Your trunk release aux won't handle this so wire to a relay thus. There are two ways and this method (to me ) is better.
Cut original release wire.
Switch side to 87a.
Trunk side to 30.
Aux via an inline 1N4004 diode*, band towards the RS to 85.
12v+ constant fused at 3amps to 86.
Very good ground to 87.
*Prevents relay coil feed back which will otherwise damage the RS.

-------------
Amateurs assume, don't test and have problems; pros test first. I am not a free install service.
Read the installation manual, do a search here or online for your vehicle wiring before posting.




Posted By: afridihamid
Date Posted: November 16, 2011 at 4:09 PM
Is it suitable to use a 1N4001 diode instead? I ask because I already have some on hand.
Just to double check, is the 12v wire fused at 30 or 3 amps?

So this is what the relay should look like, correct?
posted_image

Again, thanks for the help Howie and J.




Posted By: howie ll
Date Posted: November 16, 2011 at 4:12 PM
Yes and your diagram is spot on.

-------------
Amateurs assume, don't test and have problems; pros test first. I am not a free install service.
Read the installation manual, do a search here or online for your vehicle wiring before posting.




Posted By: afridihamid
Date Posted: November 16, 2011 at 5:21 PM
Sorry to bug you once more. You mentioned to fuse the 12v wire at 3amps. Is it 3 or 30amps?




Posted By: howie ll
Date Posted: November 16, 2011 at 5:27 PM
3, you're only powering the coil which is about 1.2 amps, it's the switching side, 87 and 30 which handles the power and they are rated at 30 amps.
Also as you are switching to ground, a fuse is not really necessary since it's on the solenoid's output not input, there's probably already a fuse of 10-20 amps in the fuse box covering the constant power to the solenoid.

-------------
Amateurs assume, don't test and have problems; pros test first. I am not a free install service.
Read the installation manual, do a search here or online for your vehicle wiring before posting.




Posted By: jdtipper
Date Posted: November 18, 2011 at 9:18 PM
Question folks.
I see you recommend he puts the Diode on the 85 side.
Ive seen some people recommend Soldering it across from 86 to 85.
Will this serve the same function, or it more for suppressing Voltage Spikes and less for blocking 12V (+) going into the brain of the RS?

Or is all the same thing?




Posted By: howie ll
Date Posted: November 19, 2011 at 12:12 AM
Exactly the same, do whatever you find easiest.

-------------
Amateurs assume, don't test and have problems; pros test first.

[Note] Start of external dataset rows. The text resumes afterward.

In -17.637 11.745 11.736
In -11.772 5.905 11.771
In -8.827 8.835 11.779
In -11.779 11.779 11.78
In -14.712 14.709 11.774
In -8.861 14.74 11.752
In -11.752 17.641 11.751
P -13.24 10.286 13.246
P -7.351 10.303 13.248
P -16.191 13.232 13.236
P -13.241 16.183 13.245
P -10.296 7.36 13.252
P -10.29 13.23 13.254
In -14.705 11.779 14.707
In -17.627 14.741 14.732
In -11.773 14.707 14.713
In -14.734 17.641 14.735
In -11.734 8.868 14.753
In -8.848 11.742 14.753
P -13.231 13.23 16.196
P -16.235 16.244 16.236
P -10.206 10.22 16.282
In -11.733 11.742 17.639
In -14.732 14.74 17.627

A periodic cell (In26MnP27, charge +1, atomic moments summing to 3.1 μB), relaxed in r2SCAN+rVV10:
54
Lattice="-8.8286 0 8.8286 0 8.8286 8.8286 -8.8286 8.8286 0" pbc="T T T"
Mn -8.823 8.817 0.005
In -2.944 0.035 2.942
In -5.893 2.964 2.936
In -8.828 5.93 2.937
In -8.827 11.739 2.925
P -4.413 4.409 4.416
P -7.343 7.354 4.424
P -10.293 10.294 4.43
In -5.887 0.035 5.884
In -2.936 2.965 5.892
In -11.768 5.887 5.891
In -5.892 5.874 5.894
In -8.819 8.825 5.898
In -5.891 11.784 5.892
P -4.422 7.362 7.346
P -7.369 4.38 7.362
P -10.293 7.346 7.362
P -13.227 10.293 7.364
P -7.36 10.305 7.362
P -10.294 13.263 7.363
In -14.722 5.93 8.834
In -8.829 5.875 8.829
In -2.932 5.935 8.817
In -11.759 8.825 8.837
In -5.898 8.828 8.825
In -14.733 11.74 8.824
In -2.925 11.738 8.816
In -8.825 11.79 8.831
P -16.254 10.156 10.231
P -10.23 16.289 10.238
P -10.293 4.38 10.292
P -7.362 7.347 10.296
P -13.233 7.356 10.314
P -10.295 10.307 10.295
P -4.424 10.297 10.294
P -13.24 13.238 10.29
P -7.359 13.266 10.3
In -11.764 5.875 11.765
In -5.891 5.886 11.764
In -14.708 8.843 11.78
In -8.834 8.829 11.759
In -11.765 11.783 11.767
P -10.31 7.36 13.235
P -13.242 10.316 13.244
P -7.363 10.298 13.233
P -16.193 13.24 13.245
P -10.294 13.241 13.242
P -13.243 16.176 13.243
In -8.836 5.934 14.723
In -11.771 8.852 14.713
In -8.846 11.736 14.73
P -13.244 13.241 16.193
P -10.223 10.159 16.264
P -16.247 16.288 16.257

A periodic cell (In63MnP64, atomic moments summing to 3.8 μB), relaxed in r2SCAN+rVV10:
128
Lattice="-11.7714 0 11.7714 0 11.7714 11.7714 -11.7714 11.7714 0" pbc="T T T"
In -2.897 0.001 2.897
In -5.897 8.837 2.943
P -4.411 4.408 4.411
P -7.358 7.35 4.415
P -10.3 10.302 4.402
P -13.228 13.24 4.398
In -5.886 0.004 5.885
In -2.936 2.937 5.874
In -11.771 5.887 5.889
In -5.887 5.882 5.885
In -14.708 8.835 5.881
In -8.83 8.838 5.875
In -2.945 8.838 5.894
In -11.767 11.77 5.878
P -7.361 4.409 7.36
P -4.416 7.35 7.355
P -10.295 7.36 7.354
P -13.24 10.303 7.358
P -7.356 10.297 7.355
P -16.185 13.243 7.358
P -10.297 13.243 7.351
P -13.243 16.179 7.352
In -5.898 2.937 8.835
In -14.719 5.894 8.825
In -8.832 5.888 8.83
In -2.945 5.881 8.827
In -17.664 8.836 8.837
In -11.77 8.831 8.827
In -5.876 8.838 8.827
In -14.714 11.774 8.831
In -8.825 11.775 8.824
In -11.77 14.713 8.825
In -8.831 17.663 8.832
In -8.876 0.001 8.874
In -11.767 20.618 8.851
P -10.303 4.412 10.304
P -13.245 7.36 10.299
P -7.354 7.36 10.294
P -16.187 10.304 10.304
P -10.297 10.302 10.297
P -4.402 10.301 10.299
P -19.146 13.24 10.315
P -13.242 13.244 10.301
P -7.351 13.242 10.297
P -16.191 16.179 10.3
P -10.3 16.181 10.299
P -13.245 19.119 10.297
In -17.654 5.887 11.772
In -11.771 5.892 11.772
In -5.889 5.888 11.769
In -14.717 8.831 11.774
In -8.827 8.831 11.768
In -17.668 11.77 11.777
In -11.772 11.772 11.771
In -5.876 11.77 11.765
In -20.638 14.699 11.798
In -14.719 14.713 11.774
In -8.826 14.713 11.768
In -11.772 17.657 11.771
In -14.687 20.621 11.775
In -8.857 20.62 11.765
Mn -11.769 23.529 11.773
P -13.24 4.412 13.24
P -16.19 7.36 13.248
P -10.298 7.361 13.245
P -19.142 10.3 13.244
P -13.246 10.302 13.245
P -7.356 10.304 13.239
P -22.15 13.167 13.171
P -16.193 13.242 13.246
P -10.301 13.244 13.241
P -4.398 13.24 13.229
P -19.138 16.182 13.241
P -13.244 16.181 13.243
P -7.353 16.179 13.243
P -16.178 19.134 13.235
P -10.3 19.119 13.245
P -13.158 22.111 13.162
In -14.713 5.888 14.711
In -8.824 5.894 14.718
In -11.774 8.831 14.716
In -5.879 8.837 14.705
In -20.632 11.803 14.685
In -14.719 11.775 14.718
In -8.831 11.774 14.712
In -23.517 14.702 14.68
In -17.665 14.717 14.717
In -11.775 14.713 14.717
In -5.875 14.709 14.706
In -14.712 17.663 14.711
In -8.829 17.653 14.714
In -11.778 20.618 14.691
P -13.249 7.36 16.189
P -16.188 10.298 16.187
P -10.303 10.303 16.185
P -19.135 13.236 16.18
P -13.247 13.243 16.192
P -7.358 13.243 16.185
P -22.071 16.183 16.178
P -16.186 16.189 16.184
P -10.301 16.179 16.19
P -19.122 19.141 16.189
P -13.236 19.132 16.18
P -16.167 22.08 16.168
In -11.773 5.888 17.653
In -8.836 8.835 17.662
In -17.657 11.776 17.658
In -11.777 11.77 17.664
In -20.596 14.719 17.652
In -14.719 14.719 17.663
In -8.837 14.709 17.667
In -17.657 17.662 17.657
P -13.244 10.301 19.139
P -16.178 13.236 19.136
P -10.315 13.24 19.144
P -19.128 16.189 19.131
P -13.242 16.182 19.137
P -22.078 19.132 19.134
P -16.191 19.141 19.125
P -19.147 22.08 19.146
In -14.682 11.803 20.631
In -17.649 14.718 20.597
In -11.798 14.7 20.635
P -13.163 13.165 22.147
P -16.175 16.181 22.074
P -19.136 19.133 22.08
P -22.158 22.11 22.152
In -14.676 14.698 23.517

A periodic cell (In63MnP64, charge -1, atomic moments summing to 4.4 μB), relaxed in r2SCAN+rVV10:
128
Lattice="-11.7714 0 11.7714 0 11.7714 11.7714 -11.7714 11.7714 0" pbc="T T T"
In -5.881 2.939 2.94
P -4.414 4.416 4.415
P -7.358 7.36 4.413
P -10.302 10.3 4.405
P -13.245 13.242 4.405
In -8.832 2.938 5.892
In -2.939 2.939 5.88
In -5.886 5.89 5.886
In -8.835 8.836 5.879
In -11.774 11.771 5.874
P -7.356 4.417 7.357
P -10.301 7.356 7.355
P -4.413 7.36 7.358
P -13.244 10.298 7.354
P -7.356 10.3 7.356
P -16.188 13.241 7.354
P -10.302 13.24 7.354
P -13.244 16.187 7.356
In -5.891 2.939 8.832
In -8.833 5.883 8.833
In -11.774 8.826 8.827
In -5.88 8.835 8.835
In -14.717 11.769 8.826
In -8.828 11.773 8.827
In -11.771 14.716 8.826
In -14.709 17.664 8.833
P -10.298 4.406 10.3
P -13.241 7.352 10.301
P -7.355 7.356 10.302
P -16.188 10.298 10.299
P -10.299 10.298 10.3
P -4.406 10.298 10.303
P -19.136 13.242 10.297
P -13.243 13.242 10.299
P -7.355 13.24 10.303
P -16.187 16.187 10.299
P -10.3 16.186 10.3
P -13.242 19.136 10.301
In -11.771 5.873 11.772
In -14.715 8.826 11.769
In -8.826 8.826 11.775
In -17.668 11.771 11.769
In -11.771 11.771 11.772
In -5.874 11.77 11.775
In -20.635 14.678 11.796
In -14.716 14.716 11.773
In -8.826 14.716 11.771
In -17.659 17.653 11.778
In -11.772 17.667 11.771
In -14.685 20.627 11.8
Mn -11.772 23.527 11.771
P -13.243 4.406 13.245
P -16.187 7.356 13.242
P -10.3 7.352 13.243
P -19.137 10.3 13.241
P -13.242 10.298 13.244
P -7.353 10.297 13.246
P -22.135 13.176 13.179
P -16.188 13.24 13.241
P -10.299 13.241 13.245
P -4.406 13.242 13.246
P -19.137 16.174 13.235
P -13.242 16.186 13.243
P -7.356 16.186 13.245
P -16.181 19.129 13.239
P -10.301 19.136 13.242
P -13.186 22.124 13.187
In -14.709 5.883 14.71
In -17.663 8.836 14.708
In -11.768 8.826 14.717
In -20.633 11.798 14.681
In -14.715 11.773 14.716
In -8.825 11.769 14.718
In -23.518 14.678 14.679
In -17.664 14.712 14.714
In -11.772 14.716 14.717
In -20.6 17.646 14.714
In -14.717 17.658 14.717
In -8.834 17.664 14.709
In -17.652 20.594 14.718
In -11.8 20.627 14.686
In -14.684 23.513 14.684
P -13.241 7.356 16.189
P -16.186 10.3 16.187
P -10.297 10.297 16.19
P -19.135 13.235 16.179
P -13.24 13.24 16.189
P -7.354 13.241 16.189
P -22.078 16.174 16.177
P -16.185 16.177 16.187
P -10.299 16.186 16.188
P -19.129 19.121 16.186
P -13.239 19.13 16.181
P -16.179 22.072 16.18
In -14.708 8.835 17.663
In -17.656 11.778 17.658
In -11.768 11.77 17.67
In -20.6 14.712 17.651
In -14.712 14.712 17.666
In -23.536 17.654 17.656
In -17.656 17.65 17.658
In -11.778 17.653 17.66
In -20.597 20.594 17.663
In -14.717 20.594 17.653
In -17.657 23.532 17.658
P -13.24 10.299 19.138
P -16.177 13.234 19.138
P -10.296 13.242 19.138
P -19.128 16.177 19.13
P -13.234 16.173 19.139
P -22.075 19.13 19.134
P -16.184 19.121 19.131
P -19.134 22.072 19.136
In -14.68 11.795 20.634
In -17.649 14.712 20.603
In -11.795 14.678 20.636
In -14.713 17.646 20.602
In -20.596 17.658 20.598
In -23.514 20.627 20.63
In -17.661 20.595 20.598
In -20.63 23.513 20.631
P -13.18 13.176 22.134
P -16.176 16.173 22.081
P -19.133 19.13 22.076
P -22.128 22.125 22.129
In -14.678 14.677 23.519
In -17.655 17.654 23.537
In -20.629 20.628 23.515

A periodic cell (In26MnP27, net moment 4 μB), relaxed in HSE06:
54
Lattice="-8.8286 0 8.8286 0 8.8286 8.8286 -8.8286 8.8286 0" pbc="T T T"
In -2.912 0.02 2.914
In -5.883 2.943 2.946
P -4.414 4.41 4.414
P -7.354 7.36 4.406
P -10.285 10.299 4.41
In -5.917 0.02 5.915
In -8.848 2.938 5.916
In -2.948 2.942 5.879
In -11.773 5.896 5.885
In -5.884 5.9 5.881
In 0 5.894 5.893
In -8.823 8.828 5.884
P -7.354 4.42 7.357
P -10.301 7.359 7.36
P -4.407 7.356 7.354
P -13.248 10.299 7.369
P -7.351 10.299 7.353
P -10.302 13.226 7.355
In -11.739 2.935 8.808
In -5.916 2.94 8.848
In -8.828 5.894 8.829
In -2.931 5.896 8.827
In -11.776 8.829 8.835
In -5.882 8.829 8.822
In -8.829 11.766 8.828
In -5.897 14.723 8.826
Mn -8.822 17.628 8.834
P -16.252 10.242 10.238
P -10.244 16.201 10.246
P -10.302 4.42 10.301
P -13.251 7.357 10.303
P -7.354 7.36 10.301
P -10.305 10.3 10.306
P -4.409 10.299 10.29
P -13.245 13.243 10.299
P -7.356 13.228 10.303
In -8.809 2.944 11.744
In -14.738 8.868 11.747
In -11.776 5.9 11.774
In -5.883 5.896 11.772
In -8.835 8.828 11.773
In -11.779 11.779 11.778
In -8.832 14.722 11.764
P -13.24 10.294 13.246
P -7.369 10.299 13.247
P -16.182 13.242 13.241
P -10.3 13.24 13.249
P -13.242 16.199 13.244
P -10.303 7.358 13.25
In -11.744 8.867 14.741
In -14.705 11.78 14.71
P -13.235 13.243 16.189
P -16.242 16.2 16.238
P -10.227 10.235 16.255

I am not a free install service.
Read the installation manual, do a search here or online for your vehicle wiring before posting.




Posted By: afridihamid
Date Posted: November 22, 2011 at 3:18 AM
I just came across some 4 pin relays that don't have the middle 87a pin.

Will it do the same job if I wire it like this:
86 - 12v fused at 3amps
85 - RS trunk output diode stripe towards RS side
87 - Ground
30 - Vehicle trunk wire
So in this case I would not need to cut the trunk wire as in the diagram I posted earlier, correct?

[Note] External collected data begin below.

O 11.086 0.383 12.884
O 11.103 3.162 12.877
O 4.151 4.16 12.909
O 1.177 5.46 12.851
O 3.574 7.058 12.881
O 3.256 10.462 12.876
Al 7.11 2.254 13.41
Al 0.609 1.78 13.51
Al 11.139 4.833 13.481
Al 8.188 5.416 13.498
Al 3.858 2.243 13.596
Al 9.501 0.159 13.842
Al 2.149 6.662 13.771
O 8.143 10.037 13.896
Si 6.451 10.064 14.066
Si 0.552 8.812 14.166
Al 6.352 7.031 14.263
Si 4.27 4.767 14.437
O 10.477 8.863 14.361
Si 2.852 10.805 14.376
O 1.323 10.193 14.464
O 3.443 0.903 14.649
O 8.127 7.034 14.595
O 5.941 8.637 14.588
O 5.555 5.596 14.832
Al 8.837 8.624 14.812
O 8.746 4.485 14.881
O 7.125 2.392 15.082
O 4.094 3.253 15.127
O 2.945 5.51 15.093
O 1.136 7.529 15.066
O 6.535 -0.314 15.168
O 0.766 1.709 15.184
O 11.191 5.241 15.257
O 9.698 0.716 15.429
O 3.565 10.29 15.823
Si 9.766 4.751 16.022
Al 0.103 6.748 16.429
O 8.621 9.277 16.359
Al 5.635 -0.39 16.634
Al 1.098 0.85 16.578
Si 6.695 2.43 16.578
Al 3.67 2.388 16.729
O 5.333 1.504 16.825
O 10.1 3.36 16.837
O 0.797 10.604 16.889
Al 9.497 1.321 16.98
O 1.753 3.512 16.959
Al 2.769 5.029 16.956
O 9.707 6.105 16.954
O 6.602 3.875 17.23
O 2.721 0.991 17.303
O 1.468 6.184 17.415
O 11.171 8.175 17.352
Al 2.675 10.64 17.379
O 7.798 1.609 17.534
Al 11.697 3.241 17.685
O 4.004 3.873 17.736
O 3.896 6.6 17.696
O 6.714 6.762 17.749
Si 8.163 9.697 17.794
O 6.552 10.122 17.758
O 11.308 1.386 17.866
Si 0.41 9.43 17.956
O 9.387 -0.29 18.204
Al 8.438 6.718 18.221
O 2.037 9.049 18.178
O 4.233 10.79 18.194
Al 2.421 7.318 18.448
Si 5.321 6.885 18.529
Al 5.551 4.071 18.597
O 8.479 8.435 18.763
O 11.309 4.099 19.139
Al 10.76 0.145 19.241
Al 5.457 10.047 19.208
O 11.254 10.191 19.195
O 8.836 5.309 19.274
O 4.976 8.295 19.27
Al 7.539 1.728 19.395
O 9.159 2.547 19.479
O 6.191 2.808 19.645
O 5.37 5.573 19.555
Si 9.769 4.089 19.663
O 7.108 0.073 19.97
O 2.069 6.96 20.052
O 10.688 0.9 20.892
O 5.351 10.017 21.07
O 1.739 -0.372 21.314
O 1.415 2.573 21.327
O 10.139 3.819 21.29
O 2.321 4.73 21.326
O 9.389 7.305 21.315
O 8.031 9.834 21.348
O 7.655 1.975 21.351
O 4.604 2.622 21.424
O 6.349 7.489 21.359
O 2.921 9.04 21.377
Al 9.434 2.147 21.523
Si 6.235 2.934 21.52
O 6.686 4.477 21.507
Al 5.658 5.871 21.517
O 0.297 6.036 21.489
Si 2.406 6.36 21.503
O 4.044 6.681 21.512
Al 4.603 8.436 21.542
O 0.229 8.651 21.468
Si 6.754 10.79 21.477
Al 0.465 4.238 21.604
Al 7.924 8.125 21.721
Al 0.827 0.994 21.762
Al 3.047 3.211 21.807
Si 1.516 9.594 21.83
Si 10.873 7.32 21.874
H 4.035 0.365 22.573
H 8.538 5.006 22.62
H 9.888 10.227 22.62
N 7.176 -0.344 23.251
N 9.465 1.936 23.425
N 6.311 2.693 23.424
N 2.312 6.528 23.38
N 11.688 4.177 23.533
N 5.469 5.718 23.54
N 4.626 8.744 23.503

A periodic cell (Al30Ga75H3N75O76Si15, charge -1), relaxed in HSE06:
274
Lattice="11.4785 0 0 -0.4415 11.47 0 0.5053 -0.5656 23.5528" pbc="T T T"
N 3.586 0.929 0.032
N 7.236 8.606 0.046
N 0.996 10.14 0.044
N 0.466 1.667 0.056
N 2.694 3.967 0.093
N 8.074 5.556 0.075
N 10.283 7.851 0.068
N 9.38 10.875 0.074
Ga 8.459 0.731 0.492
Ga 5.384 1.499 0.496
Ga 7.572 3.736 0.543
Ga 3.638 7.54 0.539
Ga 10.683 3.006 0.645
Ga 4.508 4.519 0.586
Ga 1.419 5.302 0.637
Ga 9.872 6.011 0.619
Ga 6.693 6.827 0.627
Ga 5.848 9.836 0.561
Ga 2.819 10.56 0.596
Ga 2.241 2.196 0.693
Ga 0.586 8.336 0.66
Ga 8.934 9.086 0.723
Ga -0.333 11.384 0.717
N 8.472 0.695 2.471
N 5.397 1.451 2.474
N 7.599 3.745 2.509
N 3.617 7.567 2.531
N 5.848 9.886 2.522
N 2.293 2.198 2.614
N 10.69 2.986 2.587
N 4.511 4.504 2.552
N 1.429 5.301 2.583
N 9.826 6.045 2.57
N 6.723 6.815 2.579
N 0.564 8.338 2.588
N 8.948 9.105 2.634
N 2.76 10.623 2.553
N -0.344 11.384 2.63
Ga 6.716 0.192 3.167
Ga 3.646 0.93 3.199
Ga 8.911 2.474 3.173
Ga 5.835 3.234 3.164
Ga 2.752 4.003 3.2
Ga 11.143 4.773 3.218
Ga 8.045 5.531 3.185
Ga 4.947 6.295 3.178
Ga 1.887 7.069 3.239
Ga 10.275 7.823 3.235
Ga 7.157 8.599 3.207
Ga 4.083 9.345 3.182
Ga 1.006 10.12 3.239
Ga 9.351 10.903 3.225
Ga 0.528 1.707 3.251
N 6.72 0.189 5.121
N 8.926 2.474 5.122
N 5.836 3.237 5.118
N 8.049 5.533 5.135
N 4.95 6.299 5.131
N 4.076 9.358 5.14
N 3.634 0.937 5.152
N 0.541 1.704 5.189
N 2.746 3.997 5.154
N 11.146 4.768 5.158
N 1.873 7.07 5.178
N 10.271 7.837 5.172
N 7.16 8.602 5.15
N 0.994 10.127 5.178
N 9.367 10.899 5.162
Ga 11.578 -0.083 5.83
Ga 8.483 0.698 5.79
Ga 5.396 1.461 5.78
Ga 2.313 2.216 5.814
Ga 10.689 2.985 5.791
Ga 7.601 3.746 5.768
Ga 4.514 4.519 5.776
Ga 1.434 5.28 5.802
Ga 9.819 6.047 5.783
Ga 6.714 6.812 5.776
Ga 3.647 7.576 5.804
Ga 0.556 8.35 5.834
Ga 8.928 9.106 5.804
Ga 5.836 9.873 5.795
Ga 2.76 10.624 5.825
N 8.492 0.701 7.723
N 5.383 1.471 7.722
N 10.699 2.986 7.734
N 7.601 3.743 7.715
N 4.506 4.522 7.723
N 1.437 5.286 7.744
N 9.831 6.049 7.716
N 6.712 6.811 7.717
N 3.648 7.574 7.744
N 8.936 9.103 7.739
N 5.834 9.878 7.739
N 11.578 -0.088 7.778
N 2.308 2.213 7.777
N 0.569 8.367 7.776
N 2.755 10.622 7.784
Ga 6.721 0.203 8.345
Ga 8.054 5.545 8.312
Ga 3.643 0.93 8.41
Ga 0.523 1.699 8.397
Ga 8.936 2.479 8.372
Ga 5.825 3.256 8.363
Ga 2.755 4.014 8.393
Ga 11.149 4.773 8.363
Ga 4.955 6.295 8.405
Ga 1.888 7.074 8.399
Ga 10.269 7.841 8.399
Ga 7.175 8.596 8.404
Ga 4.083 9.337 8.437
Ga 9.351 10.877 8.431
Ga 0.991 10.143 8.475
N 8.073 5.553 10.233
N 6.712 0.238 10.265
N 8.945 2.516 10.327
N 5.813 3.271 10.307
N 11.168 4.755 10.309
N 1.908 7.065 10.329
N 10.333 7.798 10.313
N 7.144 8.58 10.321
N 3.641 0.926 10.377
N 0.515 1.7 10.356
N 2.743 4.013 10.359
N 4.946 6.262 10.356
N 4.075 9.313 10.387
N 9.317 10.921 10.353
N 0.984 10.175 10.483
Ga 8.457 0.721 10.934
Ga 5.408 1.47 10.934
Ga 2.289 2.212 10.885
Ga 7.598 3.806 10.85
Ga 1.43 5.312 10.945
Ga 9.83 6.056 10.854
Ga 6.734 6.807 10.887
Ga 5.871 9.886 10.906
Ga 11.467 -0.072 11.034
Ga 10.703 3.006 10.965
Ga 4.503 4.518 11.037
Ga 0.572 8.328 10.959
Ga 3.651 7.529 11.105
Ga 2.813 10.599 11.104
Ga 8.958 9.032 11.362
O 5.945 10.378 12.623
O 7.572 3.816 12.7
O 9.781 5.65 12.697
O 6.809 6.362 12.666
O 8.343 1.081 12.815
O 5.449 1.825 12.798
O 2.237 2.093 12.751
O 0.997 8.185 12.778
O 11.094 0.39 12.894
O 11.112 3.163 12.88
O 4.153 4.164 12.911
O 1.178 5.469 12.851
O 3.574 7.07 12.887
O 3.256 10.478 12.887
Al 7.113 2.251 13.405
Al 0.613 1.781 13.508
Al 11.14 4.836 13.471
Al 8.179 5.421 13.491
Al 3.864 2.248 13.598
Al 9.503 0.16 13.838
Al 2.138 6.686 13.763
O 8.106 10.09 14.02
Si 6.426 10.075 14.088
Si 0.548 8.824 14.195
Al 6.335 7.035 14.251
Si 4.26 4.777 14.435
Si 2.848 10.818 14.385
O 10.495 8.863 14.505
O 1.317 10.214 14.47
O 8.107 7.027 14.586
O 5.92 8.638 14.597
O 3.451 0.915 14.669
O 5.535 5.61 14.849
Al 8.819 8.622 14.794
O 8.723 4.488 14.885
O 7.107 2.385 15.082
O 4.084 3.263 15.13
O 2.931 5.514 15.09
O 1.157 7.544 15.091
O 6.461 -0.298 15.171
O 0.775 1.716 15.185
O 11.179 5.251 15.252
O 9.715 0.73 15.427
O 3.537 10.291 15.843
Si 9.753 4.76 16.013
Al 0.093 6.759 16.425
O 8.592 9.177 16.394
Al 5.596 -0.377 16.646
Al 1.068 0.822 16.565
Si 6.671 2.43 16.574
Al 3.626 2.393 16.721
O 5.305 1.515 16.843
O 10.093 3.365 16.827
O 1.759 3.506 16.944
Al 2.764 5.034 16.94
O 0.767 10.581 16.898
Al 9.481 1.333 16.969
O 9.695 6.11 16.95
O 6.59 3.875 17.229
O 2.687 0.982 17.307
O 1.459 6.176 17.413
O 11.168 8.143 17.42
Al 2.651 10.638 17.394
O 7.782 1.609 17.529
Al 11.695 3.236 17.659
O 3.989 3.877 17.738
O 3.887 6.61 17.699
O 6.705 6.765 17.757
Si 8.142 9.678 17.802
O 6.533 10.123 17.762
O 11.29 1.384 17.858
Si 0.395 9.421 17.984
O 9.373 -0.303 18.192
Al 8.433 6.731 18.216
O 2.026 9.052 18.201
O 4.211 10.795 18.213
Al 2.403 7.313 18.445
Si 5.311 6.887 18.532
Al 5.536 4.07 18.591
O 8.447 8.438 18.809
O 11.31 4.091 19.119
Al 10.74 0.149 19.229
Al 5.446 10.049 19.209
O 11.242 10.199 19.214
O 8.84 5.312 19.268
O 4.968 8.295 19.285
Al 7.533 1.733 19.387
O 9.155 2.547 19.465
O 6.187 2.814 19.644
Si 9.772 4.089 19.646
O 5.359 5.571 19.555
O 7.105 0.081 19.97
O 2.068 6.956 20.053
O 10.684 0.903 20.884
O 5.353 10.021 21.071
O 1.743 -0.372 21.31
O 7.657 1.982 21.345
O 1.417 2.572 21.319
O 10.143 3.817 21.275
O 2.322 4.728 21.322
O 9.393 7.308 21.31
O 8.034 9.844 21.347
O 4.604 2.623 21.42
O 6.352 7.488 21.351
O 2.926 9.043 21.368
Al 9.435 2.15 21.516
Si 6.236 2.937 21.514
O 6.69 4.479 21.502
Al 5.66 5.871 21.512
O 0.29 6.03 21.48
Si 2.413 6.358 21.501
O 4.046 6.68 21.508
Al 4.607 8.435 21.528
O 0.237 8.647 21.461
Si 6.755 10.797 21.474
Al 0.465 4.237 21.599
Al 7.927 8.131 21.702
Al 0.826 0.992 21.753
Al 3.046 3.21 21.804
Si 1.521 9.594 21.824
Si 10.877 7.319 21.868
H 4.039 0.365 22.567
H 8.541 5.006 22.61
H 9.889 10.229 22.61
N 7.177 -0.339 23.247
N 9.467 1.938 23.417
N 6.312 2.694 23.417
N 2.314 6.527 23.373
N 11.691 4.176 23.525
N 5.472 5.718 23.532
N 4.63 8.743 23.493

You mentioned the way you showed earlier as better. Is there a reason for that or just preference.

Thanks for the help so far!




Posted By: howie ll
Date Posted: November 22, 2011 at 4:17 AM
It may be, normally I use the 5 pin when that feed is pos, it's just that the line back to the vehicle ECU might be sitting on pos, the 5 pin separates, the 4 pin doesn't so the 5 pin is inherently safer.
For the price difference and remember I'm usually buying about 20+ at a time, I always buy 5 pin, more versatile.

-------------
Amateurs assume, don't test and have problems; pros test first. I am not a free install service.
Read the installation manual, do a search here or online for your vehicle wiring before posting.